Bedfordshire Golf Club History 

In 1891, Guy Pym and others founded the Club and golf was played on fields adjoining Brickhill farm about a mile from the centre of Bedford. The entrance fee was half a crown, the annual fee half a guinea and membership limited to 150. By the following year, the entrance fee had been increased to £1 and the annual subscription was also £1. 
The course at Brickhill was large enough for 9 holes, but it only had a short life since by 1895 an alternative site had been found on land at Biddenham, sufficient to lay out 18 holes. The layout of the course probably remained unaltered until 1924 or 1925. The old Bedfordshire course was flattish but full of features that gave variety and interest to the holes. The hazards consisted of hedges bounding the course, a cart road, a pond (a water hazard whether there is water in it or not), ditches and turf bunkers with sand or pot bunkers. Until quite recently, there were also other hazards. Many a ball was lost in cracks that opened up in dry weather. The years and deeper grass growth with improved maintenance softened these speleological hazards. There were no trees on the course as late as the 1920's, except possibly some poplars. At the turn of the century, the grass was kept low by sheep. 
By the 1930's, the club was sufficiently well established financially to consider the construction of a clubhouse. The same meeting which resolved to do this went on record to congratulate Mr Henry Longhurst, a member, on winning the Amateur Championship of Germany. 
Subscriptions were 5 guineas at that time. In the early years, it was felt that there was no call for a Professional, but in 1922 Bill Moore was appointed and remained for over 40 years. 
Bedford escaped virtually all the bombing in World War II, but holes 11, 12 and 13 were reclaimed for the "Dig for Victory" campaign. Even as late at the 1940's there were few trees, or rough, on the course, but the years of Kenneth Vane-Percy's captaincy changed that. In 1954 the clubhouse was destroyed by fire, together with the bulk of the club records. For two years the club resided in Nissan huts until the new building was opened by Henry Longhurst in 1956. 
This building was our clubhouse and golfing home until a decision was taken that the old course at Biddenham was to be developed by the Freeholder, and approximately 900 houses constructed, together with a major link road joining the A6 with the A428. Once this decision was known, the members of Bedfordshire Golf Club decided to identify a new home where they could be masters of their own destiny for the long term future. This search took some time, but eventually an ideal piece of land was identified just a couple of miles further west of Bedford at Stagsden and having secured the freehold of the land, work began in earnest to build a comprehensive range of golfing facilities to match the very best in the area. 

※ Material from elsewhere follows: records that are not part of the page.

According to r²SCAN, δ-BIBO has a maximum phonon wavenumber of 1331 1/cm, a highest zone-center longitudinal optical phonon frequency of 1331 1/cm, a mean phonon frequency of 608 1/cm, a θ$_{D}$ (from mean phonon frequency) of 1167 K, a largest gap in the vibrational density of states (VDOS) of 0 1/cm and a zero-point energy of 113.2 meV per atom.
According to r²SCAN, α-aluminium oxide has a maximum phonon wavenumber of 906 1/cm, a highest zone-center longitudinal optical phonon frequency of 906 1/cm, a mean phonon frequency of 502 1/cm, a θ$_{D}$ (from mean phonon frequency) of 962 K, a largest gap in the vibrational density of states (VDOS) of 0 1/cm and a zero-point energy of 93.3 meV per atom. Experimentally, Al2O3 (R-3c) has a Debye temperature of 1045 K (α, calorimetric, from low-temperature specific heat).
According to r2SCAN+rVV10, Tl$_{4}$PbI$_{6}$ [Pbam, #55] has a maximum phonon wavenumber of 112 1/cm, a mean phonon frequency of 54 1/cm, a θ$_{D}$ (from mean phonon frequency) of 103 K, a largest gap in the vibrational density of states (VDOS) of 0 1/cm, a zero-point energy of 10.0 meV per atom and a constant-volume specific heat (Cv, 298 K) of 0.153 J/(g K).
At the r²SCAN level, CaBiO$_{2}$Cl [P2$_{1}$/m, #11] shows a maximum phonon wavenumber of 621 1/cm, a highest zone-center longitudinal optical phonon frequency of 621 1/cm, a mean phonon frequency of 250 1/cm, a θ$_{D}$ (from mean phonon frequency) of 479 K, a largest gap in the vibrational density of states (VDOS) of 0 1/cm and a zero-point energy of 46.5 meV per atom.
According to r2SCAN+rVV10, RbLiNpCl6 [P-31c] has a maximum phonon wavenumber of 328 1/cm, a mean phonon frequency of 144 1/cm, a θ$_{D}$ (from mean phonon frequency) of 275 K, a largest gap in the vibrational density of states (VDOS) of 21 1/cm, a zero-point energy of 26.7 meV per atom and a constant-volume specific heat (Cv, 298 K) of 0.392 J/(g K).
At the r2SCAN+U level, Sc3VO6 [R-3] shows a maximum phonon wavenumber of 720 1/cm, a highest zone-center longitudinal optical phonon frequency of 714 1/cm, a mean phonon frequency of 371 1/cm, a θ$_{D}$ (from mean phonon frequency) of 712 K, a largest gap in the vibrational density of states (VDOS) of 16 1/cm and a zero-point energy of 69.1 meV per atom.
At the r²SCAN level, Li2Ti3O7 [P21/m] shows a maximum phonon wavenumber of 967 1/cm, a highest zone-center longitudinal optical phonon frequency of 967 1/cm, a mean phonon frequency of 399 1/cm, a θ$_{D}$ (from mean phonon frequency) of 765 K, a largest gap in the vibrational density of states (VDOS) of 0 1/cm and a zero-point energy of 74.2 meV per atom.
According to r²SCAN, Mg2GeSiN4 [Pmn21] has a maximum phonon wavenumber of 959 1/cm, a highest zone-center longitudinal optical phonon frequency of 959 1/cm, a mean phonon frequency of 488 1/cm, a θ$_{D}$ (from mean phonon frequency) of 936 K, a largest gap in the vibrational density of states (VDOS) of 0 1/cm and a zero-point energy of 90.7 meV per atom.
At the r²SCAN level, Ba$_{3}$MgGeN$_{4}$ [Pnna, #52] shows a maximum phonon wavenumber of 635 1/cm, a mean phonon frequency of 275 1/cm, a θ$_{D}$ (from mean phonon frequency) of 528 K, a largest gap in the vibrational density of states (VDOS) of 12 1/cm, a zero-point energy of 51.2 meV per atom and a constant-volume specific heat (Cv, 298 K) of 0.331 J/(g K).
According to r²SCAN, copper(II) aluminate (CuAl$_{2}$O$_{4}$) [I4$_{1}$/amd, #141] has a maximum phonon wavenumber of 776 1/cm, a highest zone-center longitudinal optical phonon frequency of 776 1/cm, a mean phonon frequency of 434 1/cm, a θ$_{D}$ (from mean phonon frequency) of 834 K, a largest gap in the vibrational density of states (VDOS) of 0 1/cm and a zero-point energy of 80.8 meV per atom.
At the r²SCAN level, Sr$_{2}$Fe$_{3}$O$_{3}$S$_{2}$ [Pbam, #55] shows a maximum phonon wavenumber of 614 1/cm, a highest zone-center longitudinal optical phonon frequency of 614 1/cm, a mean phonon frequency of 230 1/cm, a θ$_{D}$ (from mean phonon frequency) of 441 K, a largest gap in the vibrational density of states (VDOS) of 41 1/cm and a zero-point energy of 42.7 meV per atom.
According to r²SCAN, Ba$_{2}$TaO$_{4}$ [I4/mmm, #139] (remark: may be too low, without LO-TO splitting) has a maximum phonon wavenumber of 667 1/cm.
At the r2SCAN+U level, trilithium hexafluoroferrate (Li$_{3}$FeF$_{6}$) [Pna2$_{1}$, #33] shows a maximum phonon wavenumber of 634 1/cm, a highest zone-center longitudinal optical phonon frequency of 634 1/cm, a mean phonon frequency of 309 1/cm, a θ$_{D}$ (from mean phonon frequency) of 593 K, a largest gap in the vibrational density of states (VDOS) of 0 1/cm and a zero-point energy of 57.5 meV per atom.
At the r2SCAN+U level, Ni2FeSbO6 [R3] shows a maximum phonon wavenumber of 706 1/cm, a highest zone-center longitudinal optical phonon frequency of 701 1/cm, a mean phonon frequency of 371 1/cm, a θ$_{D}$ (from mean phonon frequency) of 713 K, a largest gap in the vibrational density of states (VDOS) of 30 1/cm and a zero-point energy of 69.1 meV per atom.
According to r²SCAN, La$_{3}$GaO$_{6}$ [Cmc2$_{1}$, #36] has a maximum phonon wavenumber of 646 1/cm, a highest zone-center longitudinal optical phonon frequency of 644 1/cm, a mean phonon frequency of 289 1/cm, a θ$_{D}$ (from mean phonon frequency) of 554 K, a largest gap in the vibrational density of states (VDOS) of 48 1/cm and a zero-point energy of 53.7 meV per atom.
At the r²SCAN level, K$_{2}$NaAlO$_{3}$ [Cmme, #67] shows a maximum phonon wavenumber of 837 1/cm, a highest zone-center longitudinal optical phonon frequency of 837 1/cm, a mean phonon frequency of 308 1/cm, a θ$_{D}$ (from mean phonon frequency) of 591 K, a largest gap in the vibrational density of states (VDOS) of 121 1/cm and a zero-point energy of 57.3 meV per atom.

In September 2000 Bedfordshire Golf Club finally moved into its new home at the completed golf complex on the A422 at Stagsden. The new Bedfordshire Golf Club was opened by Laura Davies C.B.E, Britain's favourite lady golfer, on Saturday September 30th 2000, and provides a facility that caters for everyone who is interested in the game plus the additional facilities of banqueting and conference rooms.